{ "cells": [ { "cell_type": "markdown", "metadata": {}, "source": [ "# Exercise 4.3 - Solution\n", "## Classification\n", "In the following tasks, we will repeatedly use some basic functions (e.g., the softmax function or the cross-entropy) of the [Keras](https://keras.io/) Library.
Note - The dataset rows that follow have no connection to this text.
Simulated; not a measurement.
{"formula": "Nb3Fe8Zn", "space_group": "R3m", "property": "magnetic ground state among collinear orders", "method": {"name": "r²SCAN", "program": "dft", "known_error": "On metals of V to Ni other than oxides and halides in our tests, it told rightly whether a magnet has a net moment or is an antiferromagnet in 82 of 96, made strong magnets' net moments 14% too large on average, and gave moments to 13 of 22 that have no magnetic order. Its competing phases and elements may have used any of our builds. Put on one zero, their energies agreed within 0.13 meV per atom in nine of ten, but about one magnetic run in fifty ended in another state."}, "notes": ["The moments are spins alone, and a site's is that within a sphere whose radius is about 0.4 of its atom's shortest bond.", "A label such as Nb1 counts that element's sites, in the structure's order.", "The polarisation is averaged over about 0.1 eV.", "Moments that are too large can reverse the polarisation's sign, as they do in iron.", "r²SCAN puts the magnetic metals Cr, Fe and Co too low in energy beside many of their compounds, so one that has been made can seem unstable, most of all where that element is among its competing phases.", "In our tests r²SCAN made most magnetic metals' net moments too large, a few by over half. A weak moment can be several times too large, and even a large one may not be real."], "caution": "Some of these results are doubtful; see the notes after them.", "structure": {"cell": {"a": 4.826, "c": 23.717}, "sites": [["Nb", "3a", 0, 0, 0], ["Nb", "3a", 0, 0, 0.127], ["Nb", "3a", 0, 0, 0.5056], ["Fe", "3a", 0, 0, 0.3146], ["Fe", "3a", 0, 0, 0.8145], ["Fe", "9b", 0.1666, 0.8334, 0.3976], ["Fe", "9b", 0.1675, 0.8325, 0.8984], ["Zn", "3a", 0, 0, 0.6282]], "relaxed_in": "r²SCAN", "starting_structure": "a calculated one from the Alexandria database"}, "values": {"magnetic_order": "ferrimagnetic", "kind_of_order_is_decided_in_this_method": true, "net_moment_μB_per_formula_unit": 15.64, "magnetisation_T": 1.14, "site_moments_μB": {"Nb1": -0.9, "Nb2": -0.37, "Nb3": -0.55, "Fe1": 2.28, "Fe2": 2.53, "Fe3": 2.4, "Fe4": 2.37, "Zn": -0.09}, "spin_polarisation_at_fermi_level_percent": 15, "list_of_orders": [{"order": "the ground state's order (spins opposed in none of the Fe1–Fe4 pairs at 2.40 Å, none of the Fe1–Fe3 pairs at 2.41 Å, none of the Fe2–Fe3 pairs at 2.42 Å, none of the Fe2–Fe4 pairs at 2.43 Å and all of the Fe4–Nb1 pairs at 2.79 Å)", "energy_meV_per_magnetic_atom": 0}, {"order": "spins opposed in none of the Fe1–Fe4 pairs at 2.40 Å, none of the Fe1–Fe3 pairs at 2.41 Å, all of the Fe2–Fe3 pairs at 2.42 Å, none of the Fe2–Fe4 pairs at 2.43 Å and all of the Fe4–Nb1 pairs at 2.79 Å", "energy_meV_per_magnetic_atom": 26}, {"order": "spins opposed in all of the Fe1–Fe4 pairs at 2.40 Å, none of the Fe1–Fe3 pairs at 2.41 Å, none of the Fe2–Fe3 pairs at 2.42 Å, none of the Fe2–Fe4 pairs at 2.43 Å and none of the Fe4–Nb1 pairs at 2.79 Å (0.3 μB on Nb)", "energy_meV_per_magnetic_atom": 31}]}, "ground_state": {"method": "r²SCAN", "program": "dft", "energy_above_hull_meV_per_atom": 39}, "notes_on_the_results": {"notes": ["By their coarse meshes of k-points, the list's energies can be several meV off.", "This is the lowest state found from 70 collinear starts. The list's distances and energies, per Fe, are from rougher runs with fewer k-points, on the structure relaxed from parallel spins. Some spins of a parallel start turned over by themselves, so there is no relaxed parallel state to compare with. The list leaves out further states, from +35 up."]}}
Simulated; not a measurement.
{"formula": "Mg6AuGa2", "space_group": "P-62m", "property": "Bader charges", "method": {"name": "r²SCAN, with Bader's analysis of the density", "program": "our DFT code", "known_error": "In our tests on over 100 crystals, our DFT code's and VASP's mean charges of an element differed by 0.01 e in the median, and by about 0.3 e at most, in perchlorates, where our DFT code's match a calculation with all the electrons."}, "notes": ["A Bader charge is not an oxidation state: in a salt it's usually smaller, and in an alloy it also counts how the atoms share the space.", "Our own script averages the atoms' charges, and gives any maximum of the density on a bond between two like atoms of a non-metal or metalloid to those atoms.", "Electrons between the atoms, as in an electride, count as an atom's unless the density has a maximum there.", "The values leave out spin–orbit coupling."], "structure": {"cell": {"a": 7.761, "c": 3.374}, "sites": [["Mg", "3f", 0.3802, 0, 0], ["Mg", "3g", 0.7255, 0, 0.5], ["Au", "1a", 0, 0, 0], ["Ga", "2d", "1/3", "2/3", 0.5]], "relaxed_in": "r²SCAN", "starting_structure": "a calculated one from the Alexandria database"}, "values": {"mean_charges_e": {"Mg": 1.47, "Au": -3.5, "Ga": -2.66}, "mean_basin_volumes_Å3": {"Mg": 7.4, "Au": 46.1, "Ga": 42.6}}, "ground_state": {"method": "r²SCAN", "program": "our DFT code", "energy_above_hull_meV_per_atom": 5, "magnetic_order": "none"}, "run_times": {"this_property": ["Our DFT code, r²SCAN single point with Bader charges (9 atoms, 735 k-points): 27 s on 4 vCPUs (AMD EPYC)."]}}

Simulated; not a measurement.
{"formula": "Y2ScN3", "space_group": "Immm", "property": "effective masses", "method": {"name": "r²SCAN without spin–orbit coupling or phonons, as the bare bands' conductivity masses, averaged over each edge's carriers at 300 K", "program": "The DFT code and BoltzTraP2 26.3.1"}, "notes": ["A carrier's mass is the harmonic mean over directions.", "The distance to the next band is the least at one k-point, among the states within 0.1 eV of the edge.", "Coordinates of k are in the reciprocal axes of the conventional cell."], "caution": "Some of these results are doubtful; see the notes after them.", "structure": {"cell": {"a": 3.366, "b": 4.789, "c": 10.121}, "sites": [["Y", "4i", 0, 0, 0.3346], ["Sc", "2a", 0, 0, 0], ["N", "2d", 0.5, 0, 0.5], ["N", "4j", 0.5, 0, 0.1577]], "relaxed_in": "r²SCAN", "starting_structure": "a calculated one from the Alexandria database"}, "values": {"electron_mass_mₑ": 0.24, "electron_masses_by_direction_mₑ": {"along b": 0.23, "along a": 0.24, "along c": 0.25}, "electron_density_of_states_mass_mₑ": 0.65, "effective_density_of_conduction_states_at_300_K_per_cm3": 1.3e+19, "conduction_bottom_at": "zone-boundary point k = (0.5, 0, 0.5)", "distance_to_the_next_conduction_band_eV": 1.91, "hole_mass_mₑ": 0.51, "hole_masses_by_direction_mₑ": {"along b": 0.43, "along a": 0.55, "along c": 0.58}, "hole_density_of_states_mass_mₑ": 0.96, "effective_density_of_valence_states_at_300_K_per_cm3": 2.4e+19, "valence_top_at": "Γ", "distance_to_the_next_valence_band_eV": 0.0}, "ground_state": {"method": "r²SCAN", "program": "dft", "energy_above_hull_meV_per_atom": 59, "magnetic_order": "none"}, "notes_on_the_results": {"notes": ["The gap of these bands, 0.50 eV, is well under HSE06's with spin–orbit coupling, 1.01, so a light band's mass is probably too light.", "The remaining notes are on the crystal's structure and ground state.", "In r²SCAN, a gap as narrow as this crystal's is often half the real one, or less."], "on_the_method": {"known_error": "These bands' gap is far from HSE06's, which our tests don't cover, and a light band's mass can then be off by a factor of two or more."}}, "run_times": {"this_property": ["r²SCAN single point with band energies, 5 runs (6 atoms, 243 k-points): from 7 s (bands at 110 k-points) to 9 s (bands at 250 k-points) on 4 vCPUs (AMD EPYC), summing to 39 s.", "BoltzTraP2, band interpolation and Boltzmann transport (6 atoms, 4 bands, 588 irreducible k-points): 6 s on 4 vCPUs (Intel Xeon).", "Together these used 3.0 vCPU-minutes."]}}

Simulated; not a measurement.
{"formula": "CaAs", "space_group": "P-62m", "property": "spin–orbit splittings at the band edges", "method": {"name": "r²SCAN with spin–orbit coupling", "program": "dft", "known_error": "In our tests on 11 semiconductors with no atom heavier than tellurium, r²SCAN's split-off energies were typically 5% under the measured ones (in Carrier and Wei, arXiv:cond-mat/0403409), while its gaps are usually too narrow, and its spin splittings have had only one test against measurement (Sakano et al., arXiv:1205.3005)."}, "notes": ["The bands, and so the gap, were made self-consistent with spin–orbit coupling, with no atom moved."], "caution": "The crystal's structure or ground state is in some doubt; see the notes after the results.", "values": {"r²SCAN_gap_without_the_coupling_eV": 0.09, "r²SCAN_gap_with_the_coupling_eV": 0.0}, "structure": {"cell": {"a": 7.831, "c": 5.884}, "sites": [["Ca", "3f", 0.3156, 0, 0], ["Ca", "3g", 0.6497, 0, 0.5], ["As", "2e", 0, 0, 0.2878], ["As", "4h", "1/3", "2/3", 0.2172]], "relaxed_in": "r²SCAN+rVV10", "starting_structure": "a measured one from the Crystallography Open Database"}, "ground_state": {"method": "r²SCAN+rVV10", "program": "dft", "energy_above_hull_meV_per_atom": 0, "magnetic_order": "none"}, "notes_on_the_results": {"notes": ["With the coupling any gap is under 0.05 eV in this functional, so there are no band edges to tell of.", "HSE06 with the coupling keeps a gap, of 0.29 eV.", "The remaining notes are on the crystal's structure and ground state.", "Learned potentials relaxed some other structures of this formula and put them higher, and DFT didn't calculate them, so one may still be lower.", "In r²SCAN+rVV10, a gap as narrow as this crystal's is often half the real one, or less."]}, "run_times": {"this_property": ["r²SCAN single point, 2 runs (12 atoms): 12 s (36 k-points) and 18 s (441 k-points) on 4 vCPUs.", "r²SCAN single point with band energies (12 atoms, 96 k-points, bands at 65 k-points): 13 s on 16 vCPUs (AMD EPYC).", "r²SCAN single point with band energies, 2 runs (12 atoms, 96 k-points): 12 s (bands at 12 k-points) and 32 s (bands at 6 k-points) on 4 vCPUs (AMD EPYC).", "r²SCAN+SOC single point with band energies (12 atoms, 80 k-points, with a search for the band edges): 4.2 min on 16 vCPUs (AMD EPYC).", "Together these used 75 vCPU-minutes."]}}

To familiarize with them, we will implement the most important of them ourselves in this task.\n", "\n", "Suppose we want to classify some data (4 samples) into 3 distinct classes: 0, 1, and 2.\n", "We have set up a network with a pre-activation output `z` in the last layer.\n", "Applying softmax will give the final model output.\n", "\n", "input X ---> some network --> `z`
\n", "--> `y_model = softmax(z)`\n", "\n", "We quantify the agreement between truth (y) and model using categorical cross-entropy.\n", "\n", "$$J = - \\sum_i (y_i * \\log(y_\\mathrm{model}(x_i))$$\n", "\n", "In the following you are to implement softmax and categorical cross-entropy\n", "and evaluate them values given the values for `z`." ] }, { "cell_type": "code", "execution_count": 1, "metadata": {}, "outputs": [], "source": [ "import numpy as np" ] }, { "cell_type": "markdown", "metadata": {}, "source": [ "##### Data: 4 samples with the following class labels (input features X irrelevant here)" ] }, { "cell_type": "code", "execution_count": 2, "metadata": {}, "outputs": [], "source": [ "y_cl = np.array([0, 0, 2, 1])" ] }, { "cell_type": "markdown", "metadata": {}, "source": [ "##### output of the last network layer before applying softmax" ] }, { "cell_type": "code", "execution_count": 3, "metadata": {}, "outputs": [], "source": [ "z = np.array([\n", " [4, 5, 1],\n", " [-1, -2, -3],\n", " [0.1, 0.2, 0.3],\n", " [-1, 17, 1]\n", " ]).astype(np.float32)" ] }, { "cell_type": "markdown", "metadata": {}, "source": [ "## Task 1)\n", "Write a function that turns any class labels `y_cl` into one-hot encodings `y`.\n", "\n", "0 --> (1, 0, 0)
\n", "1 --> (0, 1, 0)
\n", "2 --> (0, 0, 1)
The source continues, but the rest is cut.